Just want to say I lost about 45% on JILL this week. It is a small cap retailer that I had in one of my ports.
I notice something fishy … the stock dropped 12% the 5 days before the earnings (much more than the XRT). Then proceeded to lose another 35% on bad earnings.
So I digged deeper and asked a good hedge fund friend of mine. He told me that their guys collect retail data from credit card sales data and get some sort of store sales data on a weekly basis. He also told me running regression models on these sales data to predict earning beat/misses has a good success rate in some cases.
In his word, “trading retail stocks using stale fundamental data is asking to be pounded by the big boys”.
Nothing new here. Hedge funds are crunching all sorts of data to get a head start. Big data is here to stay and Renaissance guys have been using it for a long time.
Found the same thing in energy. Tons of research analysts gobbling up massive amounts of commoditized data. It’s hard to find inefficiencies in that space. And even then, most seemingly mispriced securities are value traps.
I think we just gotta deal with the fact that alpha decay happens. Assuming none of us has the secret magic bullet, the only way not to slide backwards is to continuously move forward and innovate.
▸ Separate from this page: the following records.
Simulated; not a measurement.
{"subject": "A step of wet etching: the Si–F bond of Si(OH)₃–F, attacked in water by water, with 3 further water molecules", "context": "The molecule can be a dissolved product of etching. The etchant is met in rinses and every aqueous bath. Clusters and etchants are crossed systematically, so this needn't be a workable etch, and one step's rate isn't a film's etch rate.", "cluster_smiles": "O[Si:1](O)(O)[F:2]", "etchant_smiles": "[OH2:3]", "numbered_atoms": "1 is the centre, 2 leaves it, and 3 or an atom like it attacks. Protons on N, O, S and halogens are free to move, so the names are of the starting forms.", "total_charge": 0, "method": {"search": "A learned potential (OrbMol-v2), with a correction for the solvent that we fitted to DFT, searched at random for the complexes, intermediates and saddles, with protons passing directly or by way of the other molecules. It kept only paths on which the named etchant breaks the named bond, though a water may bind the centre too, and which leave the cluster's other bonds whole. So an attack by another of the molecules, on another bond or on a capping group may be faster. Most of that search ran on a quicker network that we taught to copy the potential, which then refined the lowest. All structures are closed shells, so no path by way of radicals, or of the solid's own electrons and holes, was searched.", "structures_and_vibrations": "B3LYP-D4 in PySCF, in a C-PCM continuum of water with SMD's radii (but at least 2 Å for metals), then converged the lowest candidates, followed each saddle downhill to both its ends by relaxations in short steps, and gave the vibrations, by differences of its forces. Its basis is def2-SVP on H to F, and def2-TZVP on heavier atoms without the main groups' f functions, with diffuse functions on N, chalcogens and halogens. Every structure, vibration and energy here is from DFT or beyond. B3LYP-D4 can misjudge two unlike saddles by 30 kJ/mol against ωB97M-V, so one that it passed over may be lower in that method.", "energies": "Final energies are single points by PySCF, in the def2-TZVPD basis with density fitting, in SMD's continuum of water at 25 °C, with SMD18's radii for Br and I and at least 2 Å for each metal. Elements past Kr have def2's scalar-relativistic core potentials, and there is no other relativity, no spin–orbit coupling and no counterpoise correction. The second continuum is C-PCM, with 1.2 times the van der Waals radii (1.32 Å for H, and at least 2.4 Å for metals) and no surface tensions. The values in a vacuum are on the same structures. There most ions with two or more negative charges don't bind their last electrons, which only the basis holds in. CCSD(T) is a composite estimate of its basis limit in a vacuum, with ωB97M-V's solvation energy added: Hartree–Fock in quadruple zeta, MP2's correlation extrapolated from triple and quadruple zeta (both by PySCF), and Psi4's DLPNO-CCSD(T) less its local MP2 in triple zeta, with its normal cut-offs, but for a tight one on pairs and looser ones on triples. The bases are jun-cc-pV(n+d)Z for H, B to F and Al to Cl, cc-pwCVnZ for the d block, and aug-cc-pwCVnZ less its highest diffuse shell for the heavier p block, with core potentials from Cu on. The d block's outer cores and the heavier p block's d shells are correlated, and other cores are frozen. On 14 small reactions of ours, the local approximation was 0.014 eV (0.6% of their mean size) from canonical CCSD(T) on average, and at most 0.04 eV (3%), and bound every complex a little too weakly.", "charges_and_bond_orders": "Charges, Wiberg's bond orders (both in intrinsic atomic orbitals) and frontier levels are ωB97M-V's in SMD. Atoms are numbered by their lines in that point's own structure, and angles are in degrees.", "free_energies": "A free energy adds to each method's energy the zero-point and thermal terms of a rigid rotor and harmonic oscillator, with Grimme's free-rotor entropy for soft modes, at 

this doesn't rank gases by how readily they react.", "rates": [{"celsius": 25, "log10_per_second": {"r²SCAN+rVV10": -16.1, "CCSD(T) on a cluster": -21.7, "HSE06-D3(BJ)": -19.2, "rev-vdW-DF2": -14.1, "RPBE": null, "ωB97M-V on a cluster": -19.1}, "spread_in_decades": 7.6}, {"celsius": 250, "log10_per_second": {"r²SCAN+rVV10": -4.6, "CCSD(T) on a cluster": null, "HSE06-D3(BJ)": -6.4, "rev-vdW-DF2": -3.5, "RPBE": null, "ωB97M-V on a cluster": null}}]}, {"of": "Backwards from the path's end over the saddle. The molecule can desorb instead, so this doesn't rank gases by how readily they react.", "rates": [{"celsius": 25, "log10_per_second": {"r²SCAN+rVV10": -20.7, "CCSD(T) on a cluster": -25.4, "HSE06-D3(BJ)": -21.0, "rev-vdW-DF2": -18.0, "RPBE": null, "ωB97M-V on a cluster": -22.8}, "spread_in_decades": 7.4}, {"celsius": 250, "log10_per_second": {"r²SCAN+rVV10": -7.0, "CCSD(T) on a cluster": -9.7, "HSE06-D3(BJ)": -7.2, "rev-vdW-DF2": -5.5, "RPBE": null, "ωB97M-V on a cluster": -8.2}, "spread_in_decades": 4.2}, {"celsius": 600, "log10_per_second": {"r²SCAN+rVV10": null, "CCSD(T) on a cluster": -1.3, "HSE06-D3(BJ)": 0.2, "rev-vdW-DF2": 1.2, "RPBE": null, "ωB97M-V on a cluster": -0.4}}]}]}, "notes": ["A separate search over sites and conformers found no product of this equation alone that lies more than 0.05 eV below this path's."], "states": {"about": "All of these are r²SCAN+rVV10's, unless a key names another method. An atom's number is its place in the cell, and a bonded neighbour is any atom within about 1.3 times the sum of the covalent radii, which at a saddle can be a mere contact. Energies count from the surface before the step, with any arriving gas far away. An imaginary wavenumber is from DFT's curvature along a direction that the optimiser's model gave, so its size is roughly a lower limit. One under about 200 cm⁻¹ is only rough, as these forces ripple with the grid, and in tests such values were 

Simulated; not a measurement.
{"series": "Diffusion of O along interfaces of Rh (fcc)", "what_changes": "the liner or cap", "about": "These values are gathered from the members' own records, and the series may have further members that aren't given here. A pair of members is compared in the methods that have both. The methods disagree on it if two put it in opposite orders, each by more than any stated margin, and it's otherwise too close to tell if one is within that margin. Signs are counted likewise. A percentage is null where the mean size is within the margin. Agreement between methods doesn't show that they're right.", "quantities": [{"quantity": "activation energy in the easiest direction, in eV", "methods_and_checks": [{"for": ["coherent interface of Rh(111) with Ru(0001)", "coincidence interface of Rh(111) with Al-terminated α-Al2O3(0001)", "coincidence interface of Rh(111) with O-terminated α-quartz SiO2(0001)", "coincidence interface of Rh(111) with Ta-terminated WC-type TaN(0001)", "coincidence interface of Rh(111) with Ti-terminated TiN(111)"], "about": "r²SCAN forms and saddles in the DFT code, from a learned potential's search, with the other methods as single points on those structures, scaled to their own lattices. They're at 0 K, with one defect in a small periodic cell. Each activation energy counts from the lowest state in its own cell, so an interface that binds the mover can have a higher one than the crystal and still carry more. H, B, C, N and O were made to travel only as interstitials. Guests weren't tried inside the liner or cap. This sort missed its lab check, of activation energies along wires' interfaces. We had no value for 1 more. Differences between liners or caps were off by 0.38 eV, or 107% of their measured size. Real liners and caps are often amorphous, and ours are crystals."}, {"for": ["coincidence interface of Rh(111) with two sheets of graphene"], "about": "r²SCAN+rVV10 forms and saddles in the DFT code, from a learned potential's search, with the other methods as single points on those structures, scaled to their own lattices. They're at 0 K, with one defect in a small periodic cell. Each activation energy counts from the lowest state in its own cell, so an interface that binds the mover can have a higher one than the crystal and still carry more. H, B, C, N and O were made to travel only as interstitials. Guests weren't tried inside the liner or cap. This sort missed its lab check, of activation energies along wires' interfaces. We had no value for 1 more. Differences between liners or caps were off by 0.38 eV, or 107% of their measured size. Real liners and caps are often amorphous, and ours are crystals."}], "members": [{"member": "coherent interface of Rh(111) with Ru(0001)", "r²SCAN": 1.54, "PBEsol": 1.55, "RPBE": 1.41}, {"member": "coincidence interface of Rh(111) with O-terminated α-quartz SiO2(0001)", "r²SCAN": 1.67, "PBEsol": 1.93, "RPBE": 1.86}, {"member": "coincidence interface of Rh(111) with Ta-terminated WC-type TaN(0001)", "r²SCAN": 2.5, "PBEsol": 2.32, "RPBE": 2.31}, {"member": "coincidence interface of Rh(111) with Ti-terminated TiN(111)", "r²SCAN": 1.4, "PBEsol": 1.29, "RPBE": 1.2}, {"member": "coincidence interface of Rh(111) with two sheets of graphene", "note": "For O on a site, at the interface: in RPBE+D4, the program warns that its dispersion energy at its lowest form may not compare with other structures'. For O as an interstitial, at the interface: in RPBE+D4, the program warns that its dispersion energy at its lowest form may not compare with other structures'. For O as an interstitial, at the interface: in RPBE+D4, the program warns that its dispersion energy at its highest point along [-101] may not compare with other structures'.", "r²SCAN+rVV10": 0.82, "rev-vdW-DF2": 0.73, "RPBE+D4": 0.86}]}, {"quantity": "segregation energy of the lowest state, in eV (negative where it's bound)", "methods_and_checks": [{"for": ["coherent interface of Rh(111) with Ru(0001)", "coincidence interface of Rh(111) with Al-terminated α-Al2O3(0001)", "coincidence interface of Rh(111) with O-terminated α-quartz SiO2(0001)", "coincidence interface of Rh(111) with Ta-terminated WC-type TaN(0001)", "coincidence interface of Rh(111) with Ti-terminated TiN(111)"], "about": "r²SCAN forms and saddles in the DFT code, from a learned potential's search, with the other methods as single points on those structures, scaled to their own lattices. They're at 0 K, with one defect in a small periodic cell. Each activation energy counts from the lowest state in its own cell, so an interface that binds the mover can have a higher one than the crystal and still carry more. H, B, C, N and O were made to travel only as interstitials. Guests weren't tried inside the liner or cap. This sort missed its lab check, of activation energies along wires' interfaces. We had no value for 1 more. Differences between liners or caps were off by 0.38 eV, or 107% of their measured size. Real liners and caps are often amorphous, and ours are crystals."}, {"for": ["coincidence interface of Rh(111) with two sheets of graphene"], "about": "r²SCAN+rVV10 forms and saddles in the DFT code, from a learned potential's search, with the other methods as single points on those structures, scaled to their own lattices. They're at 0 K, with one defect in a small periodic cell. Each activation energy counts from the lowest state in its own cell, so an interface that binds the mover can have a higher one than the crystal and still carry more. H, B, C, N and O were made to travel only as interstitials. Guests weren't tried inside the liner or cap. This sort missed its lab check, of activation energies along wires' interfaces. We had no value for 1 more. Differences between liners or caps were off by 0.38 eV, or 107% of their measured size. Real liners and caps are often amorphous, and ours are crystals."}], "members": [{"member": "coherent interface of Rh(111) with Ru(0001)", "r²SCAN": -0.22, "PBEsol": -0.25, "RPBE": -0.31}, {"member": "coincidence interface of Rh(111) with O-terminated α-quartz SiO2(0001)", "r²SCAN": -2.04, "PBEsol": -2.29, "RPBE": -2.1}, {"member": "coincidence interface of Rh(111) with Ta-terminated WC-type TaN(0001)", "r²SCAN": -3.69, "PBEsol": -3.65, "RPBE": -3.55}, {"member": "coincidence interface of Rh(111) with Ti-terminated TiN(111)", "r²SCAN": -2.79, "PBEsol": -2.91, "RPBE": -2.61}, {"member": "coincidence interface of Rh(111) with two sheets of graphene", "note": "For O on a site, at the interface: in RPBE+D4, the program warns that its dispersion energy at its lowest form may not compare with other structures'. For O as an interstitial, at the interface: in RPBE+D4, the program warns that its dispersion energy at its lowest form may not compare with other structures'. For O as an interstitial, at the interface: in RPBE+D4, the program warns that its dispersion energy at its highest point along [-101] may not compare with other structures'.", "r²SCAN+rVV10": -3.02, "rev-vdW-DF2": -2.97, "RPBE+D4": -3.33}]}, {"quantity": "activation energy in the easiest direction less the perfect crystal's, in eV", "methods_and_checks": [{"for": ["coherent interface of Rh(111) with Ru(0001)", "coincidence interface of Rh(111) with Al-terminated α-Al2O3(0001)", "coincidence interface of Rh(111) with O-terminated α-quartz SiO2(0001)", "coincidence interface of Rh(111) with Ta-terminated WC-type TaN(0001)", "coincidence interface of Rh(111) with Ti-terminated TiN(111)"], "about": "r²SCAN forms and saddles in the DFT code, from a learned potential's search, with the other methods as single points on those structures, scaled to their own lattices. They're at 0 K, with one defect in a small periodic cell. Each activation energy counts from the lowest state in its own cell, so an interface that binds the mover can have a higher one than the crystal and still carry more. H, B, C, N and O were made to travel only as interstitials. Guests weren't tried inside the liner or cap. This sort missed its lab check, of activation energies along wires' interfaces. We had no value for 1 more. Differences between liners or caps were off by 0.38 eV, or 107% of their measured size. Real liners and caps are often amorphous, and ours are crystals."}, {"for": ["coincidence interface of Rh(111) with two sheets of graphene"], "about": "r²SCAN+rVV10 forms and saddles in the DFT code, from a learned potential's search, with the other methods as single points on those structures, scaled to their own lattices. They're at 0 K, with one defect in a small periodic cell. Each activation energy counts from the lowest state in its own cell, so an interface that binds the mover can have a higher one than the crystal and still carry more. H, B, C, N and O were made to travel only as interstitials. Guests weren't tried inside the liner or cap. This sort missed its lab check, of activation energies along wires' interfaces. We had no value for 1 more. Differences between liners or caps were off by 0.38 eV, or 107% of their measured size. Real liners and caps are often amorphous, and ours are crystals."}], "members": [{"member": "coherent interface of Rh(111) with Ru(0001)", "r²SCAN": 0.01, "PBEsol": 0.07, "RPBE": 0.08}, {"member": "coincidence interface of Rh(111) with O-terminated α-quartz SiO2(0001)", "r²SCAN": 0.15, "PBEsol": 0.45, "RPBE": 0.53}, {"member": "coincidence interface of Rh(111) with Ta-terminated WC-type TaN(0001)", "r²SCAN": 0.97, "PBEsol": 0.83, "RPBE": 0.98}, {"member": "coincidence interface of Rh(111) with Ti-terminated TiN(111)", "r²SCAN": -0.13, "PBEsol": -0.19, "RPBE": -0.14}, {"member": "coincidence interface of Rh(111) with two sheets of graphene", "note": "For O on a site, at the interface: in RPBE+D4, the program warns that its dispersion energy at its lowest form may not compare with other structures'. For O as an interstitial, at the interface: in RPBE+D4, the program warns that its dispersion energy at its lowest form may not compare with other structures'. For O as an interstitial, at the interface: in RPBE+D4, the program warns that its dispersion energy at its highest point along [-101] may not compare with other structures'.", "r²SCAN+rVV10": -0.73, "rev-vdW-DF2": -0.69, "RPBE+D4": -0.58}]}, {"quantity": "activation energy of that mover's dilute flux in the easiest direction less the perfect crystal's, in eV (with the segregation energy counted)", "methods_and_checks": [{"for": ["coherent interface of Rh(111) with Ru(0001)", "coincidence interface of Rh(111) with Al-terminated α-Al2O3(0001)", "coincidence interface of Rh(111) with O-terminated α-quartz SiO2(0001)", "coincidence interface of Rh(111) with Ta-terminated WC-type TaN(0001)", "coincidence interface of Rh(111) with Ti-terminated TiN(111)"], "about": "r²SCAN forms and saddles in the DFT code, from a learned potential's search, with the other methods as single points on those structures, scaled to their own lattices. They're at 0 K, with one defect in a small periodic cell. Each activation energy counts from the lowest state in its own cell, so an interface that binds the mover can have a higher one than the crystal and still carry more. H, B, C, N and O were made to travel only as interstitials. Guests weren't tried inside the liner or cap. This sort missed its lab check, of activation energies along wires' interfaces. We had no value for 1 more. Differences between liners or caps were off by 0.38 eV, or 107% of their measured size. Real liners and caps are often amorphous, and ours are crystals."}, {"for": ["coincidence interface of Rh(111) with two sheets of graphene"], "about": "r²SCAN+rVV10 forms and saddles in the DFT code, from a learned potential's search, with the other methods as single points on those structures, scaled to their own lattices. They're at 0 K, with one defect in a small periodic cell. Each activation energy counts from the lowest state in its own cell, so an interface that binds the mover can have a higher one than the crystal and still carry more. H, B, C, N and O were made to travel only as interstitials. Guests weren't tried inside the liner or cap. This sort missed its lab check, of activation energies along wires' interfaces. We had no value for 1 more. Differences between liners or caps were off by 0.38 eV, or 107% of their measured size. Real liners and caps are often amorphous, and ours are crystals."}], "members": [{"member": "coherent interface of Rh(111) with Ru(0001)", "r²SCAN": -0.21, "PBEsol": -0.18, "RPBE": -0.22}, {"member": "coincidence interface of Rh(111) with O-terminated α-quartz SiO2(0001)", "r²SCAN": -1.9, "PBEsol": -1.84, "RPBE": -1.57}, {"member": "coincidence interface of Rh(111) with Ta-terminated WC-type TaN(0001)", "r²SCAN": -2.72, "PBEsol": -2.81, "RPBE": -2.57}, {"member": "coincidence interface of Rh(111) with Ti-terminated TiN(111)", "r²SCAN": -2.91, "PBEsol": -3.1, "RPBE": -2.75}, {"member": "coincidence interface of Rh(111) with two sheets of graphene", "note": "For O on a site, at the interface: in RPBE+D4, the program warns that its dispersion energy at its lowest form may not compare with other structures'. For O as an interstitial, at the interface: in RPBE+D4, the program warns that its dispersion energy at its lowest form may not compare with other structures'. For O as an interstitial, at the interface: in RPBE+D4, the program warns that its dispersion energy at its highest point along [-101] may not compare with other structures'.", "r²SCAN+rVV10": -3.75, "rev-vdW-DF2": -3.67, "RPBE+D4": -3.91}]}]}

but the earnings and revenues beat expectations. It was the 2018 outlook that spooked investors. They seem to have a problem with their website and inventory management, which both sound like problems which could be addressed. What bothers me more is that they have substantial long term debt after being spun off by a private equity firm. Sounds like Toys R Us.
I’m not a lawyer, so I don’t know the answer, but channel checks have been around forever. I’ve read accounts of investment groups doing helicopter flyovers of mall parking lots in order to gauge how the holiday shopping season was faring. Years ago a co-worker mentioned how many more Amazon boxes he would see in the neighborhood on trash day. It’s all part of the game.